Posted by: jamesthethickheaded | April 18, 2008

Fr. Meletios Webber on The Church

With the Pope’s visit here in Washington, D.C., the papers are full of reflection on the contributions of the Catholic church to our culture, and the “indispensability of Rome”. Fine. I even remember a rather vivid internet discussion some time back of a prominent conversion of an Episcopal priest and his remarks on “swimming the Tiber” that it was the very pugnacious audacity of Rome’s self-proclamation to the world as the bastion of Christianity that he found so important. Good. And at the same time… odd. And I say odd because in many ways this characteristic seems to me almost precisely the sort of tone set by the Reformers in their own manifestos, confessions, and the like. But more true to her roots than her offspring, the Roman Church remains a great institution and I have nothing but respect and honor for her.

My own course followed a different reasoning and landed in a different place. Maybe the place is the mess folks think it is from the outside… maybe it’s not… but I am. Maybe I’m clueless about the errors of my progression… but I’m here all the same. And hey… I’m still thankful to be here. But odd as it is, I’m here in this ancient church…. this church of the seven councils that is so separate in its mind and heart from the church of Rome… precisely because of the prominence of Pope John Paul. Sure, he did not convince me of his church, but he did convince me of his faith, of the necessity of the Church and making a sincere effort to turn one’s life to God. So I have nothing but gratitude for the church of Rome… her doctrine, her dogma, her faith, people and her leadership. And I thank God that for the church of Rome, and that – if you will forgive me here – there was and is another more ancient and apostolic choice.

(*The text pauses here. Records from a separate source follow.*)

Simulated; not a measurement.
{"formula": "Sc4GeSiN2", "space_group": "P-6m2", "property": "orbital make-up of the electronic states", "method": {"name": "r²SCAN, with Löwdin's projections of the states", "program": "our DFT code", "known_error": "In our tests on 61 crystals, our DFT code and VASP agreed within 0.05 eV on a centre and 1 point on a share nine times in ten, but another choice of orbitals often changes a share by 10 to 60% of itself, and typically moves a centre by 0.1 eV, or by 0.3 for an early metal's d and 0.7 for a metal's p."}, "notes": ["Our DFT code projects the states on free atoms' orbitals, made orthogonal by Löwdin's method, and our own script averages over energy, so counts and shares are approximate.", "A shell's centre is the mean energy of the middle 80% of its filled states, over all its element's atoms, and its marks are the means around their 10% and 90% points. Its count includes its share of the bonds, so a formally empty shell has one too.", "What a shell has below the lowest energy that is counted, as in the 2s bands of N, O and F, is left out, so its count can be short.", "Energies are from the Fermi level, and states are counted down to −12 eV, or −17 for Ge 4s. A shell may have gaps between its marks, so its centre is a mean and needn't be a level. Weight in a distant band can pull a mark far out, and the centre too.", "Densities of states are of both spins, and are converged to about 5%, except beside narrow peaks and in dips. Those at the Fermi level are averaged over about 0.1 eV, so beside a steep edge they take in its tail.", "The rest of the states lies in shells that aren't named, such as most elements' outer s, or in no orbital, as between the atoms. Most metals' empty p shells aren't projected on, so their neighbours' counts and shares take in part of that weight.", "The d shell of Sc is wide enough to take in part of the neighbours' states, so its weight in the filled states and at the Fermi level can be too high."], "values": {"filled_shells": {"Sc 3d": {"electrons_per_atom": 1.7, "centre_eV": -2.8, "lower_mark_eV": -5.7, "upper_mark_eV": -0.4}, "Ge 4s": {"electrons_per_atom": 1.5, "centre_eV": -8.46, "lower_mark_eV": -10.4, "upper_mark_eV": -5.0}, "Ge 4p": {"electrons_per_atom": 3.0, "centre_eV": -2.61, "lower_mark_eV": -6.0, "upper_mark_eV": -1.1}, "Si 3p": {"electrons_per_atom": 3.0, "centre_eV": -2.55, "lower_mark_eV": -5.8, "upper_mark_eV": -1.1}, "N 2p": {"electrons_per_atom": 4.2, "centre_eV": -4.2, "lower_mark_eV": -5.2, "upper_mark_eV": -3.3}}, "states_at_the_fermi_level_per_eV_per_atom": 0.26, "mean_states_per_eV_per_atom_in_ranges_from_the_fermi_level": {"−1.5 to 0 eV": 0.25, "−0.3 to 0 eV": 0.28, "0 to 0.3 eV": 0.27, "0 to 1.5 eV": 0.42}, "shares_at_the_fermi_level_percent": {"Sc 3d": 77, "Ge 4p": 8, "Si 3p": 8, "N 2p": 1, "Ge 4s": 1, "the rest": 5}, "states_at_the_fermi_level_per_eV_per_atom_of_its_element": {"Sc 3d": 0.41, "Ge 4s": 0.011, "Ge 4p": 0.17, "Si 3p": 0.17, "N 2p": 0.015}}, "structure": {"cell": {"a": 3.228, "c": 13.459}, "sites": [["Sc", "2g", 0, 0, 0.3424], ["Sc", "2h", "1/3", "2/3", 0.1608], ["Ge", "1a", 0, 0, 0], ["Si", "1d", "1/3", "2/3", 0.5], ["N", "2i", "2/3", "1/3", 0.2506]], "relaxed_in": "r²SCAN", "starting_structure": "a calculated one from the Open Quantum Materials Database"}, "ground_state": {"method": "r²SCAN", "program": "our DFT code", "energy_above_hull_meV_per_atom": 138, "magnetic_order": "none"}, "notes_on_the_results": {"notes": ["Within 1.5 eV of the Fermi level the density of states, per eV and atom and averaged over about 0.1 eV, is highest (0.58) at the upper end of that range. Within 1.5 eV of the Fermi level it is lowest (0.15) at −1.40 eV."]}, "run_times": {"this_property": ["Our DFT code, r²SCAN single point with density of states (8 atoms, 507 k-points, 2,645-point k-mesh for the density of states): 72 s on 4 vCPUs (Intel Xeon)."]}}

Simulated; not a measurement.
{"formula": "Cs2WBr2Cl4", "space_group": "I4/mmm", "property": "electric field gradients and quadrupole couplings", "method": {"name": "r²SCAN+U+rVV10 (U = 3 eV on W)", "program": "dft", "known_error": "In our tests on 74 crystals, none a known magnet or with a U, 83 quadrupole couplings lay typically 10% from the measured ones, but small ones can be far off, and in four salts with nearly degenerate d orbitals Fe's Mössbauer splittings were mostly 1.6 to 3 times too large."}, "notes": ["The gradients are for atoms at rest. Vzz is the tensor's principal value of largest size. A coupling is the size of eQVzz/h, for the isotope's tabulated quadrupole moment Q (Stone, IAEA, INDC(NDS)-0833, 2021).", "Spin–orbit coupling is left out, which can move the gradients at and beside W. In our tests it moved some heavy elements' by next to nothing, and Bi's in Bi₂Se₃ by over half.", "We haven't compared a gradient at W with measurement, so the known error doesn't cover it.", "The gradients are those of the magnetic state, whose order, uneven filling of the orbitals or slight distortion can give a site a gradient or an asymmetry that the structure's symmetry forbids. Where it makes a site's atoms differ, the largest is given. An NQR line leaves out the hyperfine field of that order, which would split it.", "The remaining notes are on the crystal's structure and ground state.", "The magnetic orders were compared without spin–orbit coupling, which is strong on W, and can change which is lowest.", "r²SCAN+U+rVV10 can choose the wrong magnetic order, or give one to a crystal that really has none."], "caution": "The crystal's structure or ground state is in some doubt; see the notes after the results.", "structure": {"cell": {"a": 7.325, "c": 10.472}, "sites": [["Cs", "4d", 0, 0.5, 0.25], ["W", "2a", 0, 0, 0], ["Br", "4e", 0, 0, 0.2475], ["Cl", "8h", 0.2304, 0.2304, 0]], "relaxed_in": "r²SCAN+U+rVV10 (U = 3 eV on W)", "starting_structure": "a calculated one from the Alexandria database"}, "values": {"sites": {"Cs": {"Vzz_1e21_V_per_m2": 3.17, "asymmetry": 0.0, "isotope": "133Cs", "quadrupole_coupling_size_MHz": 0.263, "highest_NQR_line_MHz": 0.056}, "W": {"Vzz_1e21_V_per_m2": -22.8, "asymmetry": 0.0}, "Br": {"Vzz_1e21_V_per_m2": 27.9, "asymmetry": 0.0, "isotope": "79Br", "quadrupole_coupling_size_MHz": 209, "highest_NQR_line_MHz": 104}, "Cl": {"Vzz_1e21_V_per_m2": 11.5, "asymmetry": 0.5, "Vzz_axis": "at right angles to c (towards a neighbouring W)", "isotope": "35Cl", "quadrupole_coupling_size_MHz": 22.7, "highest_NQR_line_MHz": 11.8}}}, "ground_state": {"method": "r²SCAN+U+rVV10", "program": "dft", "energy_above_hull_meV_per_atom": 0, "magnetic_order": "antiferromagnetic"}, "notes_on_the_results": {"notes": ["By Löwdin's projections, Cl's p orbital along the axis of Vzz holds 1.68 electrons, and the two across it 1.85 each on average. These counts move charge from anions to cations, so they compare only between sites with like neighbours, and to about 0.03 electron. In our tests an imbalance of under 0.2 electron followed the gradient poorly.", "The remaining notes are on the crystal's structure and ground state.", "The electrons with a U may settle in several states, and this is the lowest that a search found in this cell.", "The gap in r²SCAN+U+rVV10 may be too narrow, but a U on Mo or W can also open a gap in a crystal that is really a metal."]}, "run_times": {"this_property": ["r²SCAN+U+rVV10 single point with electric field gradients (18 atoms, 64 k-points, spin-polarised): 19 s on 16 vCPUs (Intel Xeon).", "r²SCAN+U+rVV10 single point (18 atoms, 64 k-points, spin-polarised): 23 s on 16 vCPUs (Intel Xeon).", "Together these used 11 vCPU-minutes."]}}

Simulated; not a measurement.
{"formula": "RuBi4I2", "space_group": "I4/m", "property": "spin–orbit splittings at the band edges", "method": {"name": "r²SCAN with spin–orbit coupling", "program": "dft", "known_error": "In our tests on 11 semiconductors with no atom heavier than tellurium, r²SCAN's split-off energies were typically 5% under the measured ones (in Carrier and Wei, arXiv:cond-mat/0403409), while its gaps are usually too narrow, and its spin splittings have had only one test against measurement (Sakano et al., arXiv:1205.3005)."}, "notes": ["The bands, and so the gap, were made self-consistent with spin–orbit coupling, with no atom moved.", "The crystal has an inversion, which with time reversal keeps every level twofold, so no band's spins are split.", "Coordinates of k are in the reciprocal axes of the conventional cell."], "caution": "The crystal's structure or ground state is in some doubt; see the notes after the results.", "values": {"r²SCAN_gap_without_the_coupling_eV": 0.65, "r²SCAN_gap_with_the_coupling_eV": 0.6, "valence_top_at": "near k = (0.02, 0, 0.44)", "conduction_bottom_at": "Γ", "valence_spin_splitting_meV": 0, "valence_spin_splitting_coefficient_α_eV_Å": 0, "conduction_spin_splitting_meV": 0, "conduction_spin_splitting_coefficient_α_eV_Å": 0}, "structure": {"cell": {"a": 11.89, "c": 6.785}, "sites": [["Ru", "4e", 0, 0, 0.2098], ["Bi", "8h", 0.0923, 0.177, 0], ["Bi", "8h", 0.3334, 0.4349, 0], ["I", "8h", 0.1066, 0.6446, 0]], "relaxed_in": "r²SCAN+rVV10", "starting_structure": "a calculated one from the Materials Project"}, "ground_state": {"method": "r²SCAN+rVV10", "program": "dft", "energy_above_hull_meV_per_atom": 0, "magnetic_order": "none"}, "notes_on_the_results": {"notes": ["Without the coupling, neither edge is a threefold level that lies clear of the other bands, so no split-off energy is given.", "The remaining notes are on the crystal's structure and ground state.", "Spin–orbit coupling narrows the gap in r²SCAN+rVV10 little, if at all. In our tests on such compounds of Pb, Bi or Po, that gap was typically 20 to 30% narrower than HSE06's, which may itself be too wide."]}, "run_times": {"this_property": ["r²SCAN single point, 2 runs (14 atoms): 12 s (24 k-points) and 21 s (96 k-points) on 4 vCPUs (AMD EPYC).", "r²SCAN single point with band energies (14 atoms, 45 k-points, bands at 42 k-points): 12 s on 16 vCPUs (AMD EPYC).", "r²SCAN single point with band energies (14 atoms, 45 k-points, bands at 19 k-points): 20 s on 4 vCPUs (AMD EPYC).", "r²SCAN+SOC single point with band energies (14 atoms, 32 k-points, with a search for the band edges over many further k-points): 22 s on 16 vCPUs (AMD EPYC).", "Together these used 13 vCPU-minutes."]}}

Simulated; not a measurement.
{"formula": "NiCrO4·H2O", "space_group": "C2/c", "property": "refractive index and optical absorption", "method": {"name": "r²SCAN+U by independent particles, moved to HSE06's gap, without excitons, local fields, phonons or spin–orbit coupling", "program": "dft", "known_error": "We have no test on magnets, and in our tests on 54 other crystals with direct gaps over 1.2 eV, it missed the refractive index measured below the gap by 3% on average."}, "notes": ["In a magnet one shift for all transitions is crude, and those within an ion's own shell, which colour many such crystals, are missing.", "The onsets share the error of HSE06's gap. In our tests on 44 magnetic insulators of 3d metals, HSE06 missed the measured gap, mostly an edge of absorption, by 0.7 eV on average, and was usually too wide.", "Coordinates of k are in the reciprocal axes of the conventional cell.", "The remaining notes are on the crystal's structure and ground state.", "In our tests on oxides of divalent Mn or Ni, the gap in r²SCAN with a U was mostly too narrow, by up to 1.8 eV.", "r²SCAN+U can choose the wrong magnetic order, or give one to a crystal that really has none."], "values": {"refractive_index_at_long_wavelengths": 2.09, "electronic_permittivity": 4.38, "refractive_index_at_589_nm": 2.2, "refractive_index_at_589_nm_by_polarisation": {"at 7° from c": 2.11, "along b": 2.2, "nearly perpendicular to the bc plane": 2.3}, "birefringence_at_long_wavelengths": 0.167, "birefringence_at_589_nm": 0.193, "abbe_number": 12, "onset_of_direct_absorption_at_1_per_μm_eV": 3.4, "onset_above_band_gap_eV": 0.09, "onset_of_direct_absorption_at_10_per_μm_eV": 3.64, "direct_absorption_at_589_nm_per_μm": 0, "efficiency_of_an_ideal_solar_cell_0.5_μm_thick_by_direct_absorption_percent": 1.7}, "structure": {"cell": {"a": 6.882, "b": 8.118, "c": 7.603, "beta": 116.98}, "sites": [["Ni", "4a", 0, 0, 0], ["Cr", "4e", 0, 0.3297, 0.25], ["O", "4e", 0, 0.8765, 0.25], ["O", "8f", 0.1154, 0.2132, 0.1453], ["O", "8f", 0.1898, 0.4435, 0.4163], ["H", "8f", 0.1292, 0.1966, 0.8007]], "relaxed_in": "r²SCAN+U (U = 2.4 eV on Ni and 1 eV on Cr)", "starting_structure": "a calculated one from the Open Quantum Materials Database"}, "ground_state": {"method": "r²SCAN+U", "program": "dft", "energy_above_hull_meV_per_atom": 0, "magnetic_order": "antiferromagnetic"}, "notes_on_the_results": {"notes": ["Every transition is moved up by 1.00 eV, which makes the least direct gap 3.37 eV, as in HSE06. The band gap in HSE06 is 3.31 eV, and without phonons nothing is absorbed between the two.", "The transition across r²SCAN+U's least direct gap, at the zone-boundary point k = (0.5, 0.5, 0), is forbidden or nearly so: its Kane energy 2|p|²/m is under 0.01 eV. No transition at that point up to 3.0 eV higher has a mean Kane energy of 1 eV.", "The polarisations' onsets lie close together: their spread, from where one reaches 1 per μm to where all do, is 0.07 eV.", "Up to 10 eV, the mean ε₂, smoothed by 0.1 eV, has peaks of 5.4 at 4.2 eV and 5.3 at 6.8 eV."]}, "run_times": {"this_property": ["HSE06 single point with band energies (18 atoms, 45 k-points, bands at 6 k-points, spin-polarised): 30 s on 16 vCPUs (AMD EPYC).", "r²SCAN+U single point with independent-particle optics (18 atoms, 243 k-points, 130 bands, k·p interpolation between the k-points, spin-polarised): 2.2 min on 16 vCPUs (Intel Xeon).", "r²SCAN+U single point with independent-particle optics (18 atoms, 243 k-points, 1 k-point for the optics, 45 empty bands, spin-polarised): 1.7 min on 16 vCPUs (Intel Xeon).", "Together these used 70 vCPU-minutes."]}}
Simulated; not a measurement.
{"formula": "CsK2In3F12", "space_group": "R-3m", "property": "band gap", "method": {"name": "HSE06, without phonons or spin–orbit coupling, but for the values that name the coupling", "program": "dft"}, "notes": ["Coordinates of k are in the reciprocal axes of the conventional cell."], "values": {"band_gap_eV": 6.68, "gap_type": "indirect", "valence_top_at": "zone-boundary point k = (0, 0.5, 1)", "conduction_bottom_at": "Γ", "least_direct_gap_eV": 6.77, "least_direct_gap_at": "Γ", "band_gap_with_spin_orbit_eV": 6.64}, "structure": {"cell": {"a": 7.98, "c": 19.029}, "sites": [["Cs", "3a", 0, 0, 0], ["K", "6c", 0, 0, 0.3615], ["In", "9d", 0.5, 0, 0.5], ["F", "18h", 0.1264, 0.8736, 0.1452], ["F", "18h", 0.1347, 0.8653, 0.73]], "relaxed_in": "r²SCAN", "starting_structure": "a calculated one from the Alexandria database"}, "ground_state": {"method": "r²SCAN", "program": "dft", "energy_above_hull_meV_per_atom": 51, "band_gap_eV": 5.36, "magnetic_order": "none"}, "notes_on_the_results": {"notes": ["The gap with spin–orbit coupling is HSE06's, less the 0.04 eV that the coupling takes from the gap in r²SCAN on this structure."], "on_the_method": {"known_error": "In our tests on 19 halides to which it gave over 6 eV, HSE06 was 2 eV narrower than the measured gap on average."}}, "run_times": {"this_property": ["HSE06 single point with band energies (18 atoms, 16 k-points, bands at 3 k-points): 15 s on 16 vCPUs (Intel Xeon).", "r²SCAN+SOC single point with band energies (18 atoms, 3×3×3 k-mesh, with a search for the band edges over many further k-points): 12 s on 16 vCPUs (Intel Xeon).", "Together these used 7.2 vCPU-minutes.", "Of these, the runs added for a study of the band edges with spin–orbit coupling (methods run: r²SCAN+SOC) used 3.2 vCPU-minutes.", "A calculation may also rest on runs that weren't added for it."]}}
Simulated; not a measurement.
{"formula": "Ba3Mg2Zn4", "space_group": "C2/m", "property": "plasma frequency and Fermi velocity", "method": {"name": "r²SCAN", "program": "The DFT code and BoltzTraP2 26.3.1", "known_error": "In our tests on 28 metals, its plasma frequencies missed the measured ones by 13% in the median and were mostly too high, most of all in the magnets Fe and FeSn, at 1.7 and 2.6 times the measured."}, "notes": ["BoltzTraP2 interpolated the bands from 1543 irreducible k-points. The sums over the Fermi surface are at 300 K, without spin–orbit coupling. The plasma frequency is Drude's, unscreened. All electrons are taken to have one mean free path λ, which isn't calculated. Correlations that make electrons heavier are left out."], "structure": {"cell": {"a": 12.241, "b": 4.649, "c": 9.946, "beta": 100.25}, "sites": [["Ba", "2a", 0, 0, 0], ["Ba", "4i", 0.3884, 0, 0.6115], ["Mg", "4i", 0.3084, 0, 0.2109], ["Zn", "4i", 0.1128, 0, 0.673], ["Zn", "4i", 0.2611, 0, 0.9271]], "relaxed_in": "r²SCAN", "starting_structure": "a calculated one from the Alexandria database"}, "values": {"plasma_frequency_eV": 2.99, "rms_fermi_velocity_1e5_m_per_s": 4.14, "resistivity_times_mean_free_path_1e-16_ohm_m2": 24.9, "lowest_plasma_frequency_eV": 1.67, "highest_plasma_frequency_eV": 3.74, "resistivity_times_mean_free_path_along_best_axis_1e-16_ohm_m2": 17.5, "resistivity_times_mean_free_path_along_worst_axis_1e-16_ohm_m2": 64.9}, "ground_state": {"method": "r²SCAN", "program": "dft", "energy_above_hull_meV_per_atom": 28, "magnetic_order": "none"}, "notes_on_the_results": {"notes": ["The plasma frequency is 3.74 eV along b, 3.17 at 15° from the normal to the ab plane and 1.67 at 15° from a, with a root mean square of 2.99. On their own k-mesh, these sums have 0.62 states per eV and atom at the Fermi level.", "The resistivity times λ is 17.5 × 10⁻¹⁶ Ω m² along b, 20.9 at 15° from the normal to the ab plane and 64.9 at 15° from a, with a harmonic mean of 24.9."]}, "run_times": {"this_property": ["r²SCAN single point with band energies, 7 runs (9 atoms, 200 k-points): from 12 s (bands at 86 k-points) to 42 s (bands at 1,543 k-points) on 16 vCPUs (AMD EPYC), summing to 2.4 min.", "BoltzTraP2, band interpolation and Boltzmann transport, 4 runs (9 atoms, 6 bands): from 3 s (218 irreducible k-points) to 16 s (1,543 irreducible k-points) on 4 vCPUs (AMD EPYC), summing to 29 s.", "Together these used 40 vCPU-minutes."]}}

So it seems a fine occasion to trot out another section of text from Fr. Mel’s great book (“Steps of Tranformation”). This piece on the Church gently and humbly differentiates the Orthodox Church in a way that seems worthy of her.

“Orthodoxy was not to be invented, but discovered, and the process of that discovery took many strange twists. Often the champions of Orthodoxy were seen as failures during their lifetimes, and on a number of occasions, those who upheld the Orthodox doctrine were a small minority among the majority of believers. On three occasions in particular, Orthodoxy has been defended by lone figures – St. Athanasios in the fourth century, St. Maximos the Confessor in the seventh, and St. Mark of Ephesus in the fifteenth century.”

“The criterion for Orthodoxy, then, is not that it is something good or perfect in men’s eyes, but rather that it is something good in God’s eyes. That is what makes Orthodoxy what its name implies – “right glory,” an authentic expression of the worshiping Church.”

“This situation, then, runs counter to notions that the Orthodox Church has to be the biggest, or the best, or the most powerful. Indeed, she does not need to claim such attributes, since she, as a whole, is the expression of the truth of God.”

“If, then, the Orthodox Church possesses the truth of God, the fullness of the Christian revelation, then ultimately the success or otherwise of the Church is in God’s care, not ours. It is our task to be the best that we can be, but it is not our task to try to convince others of the rightness of our cause.”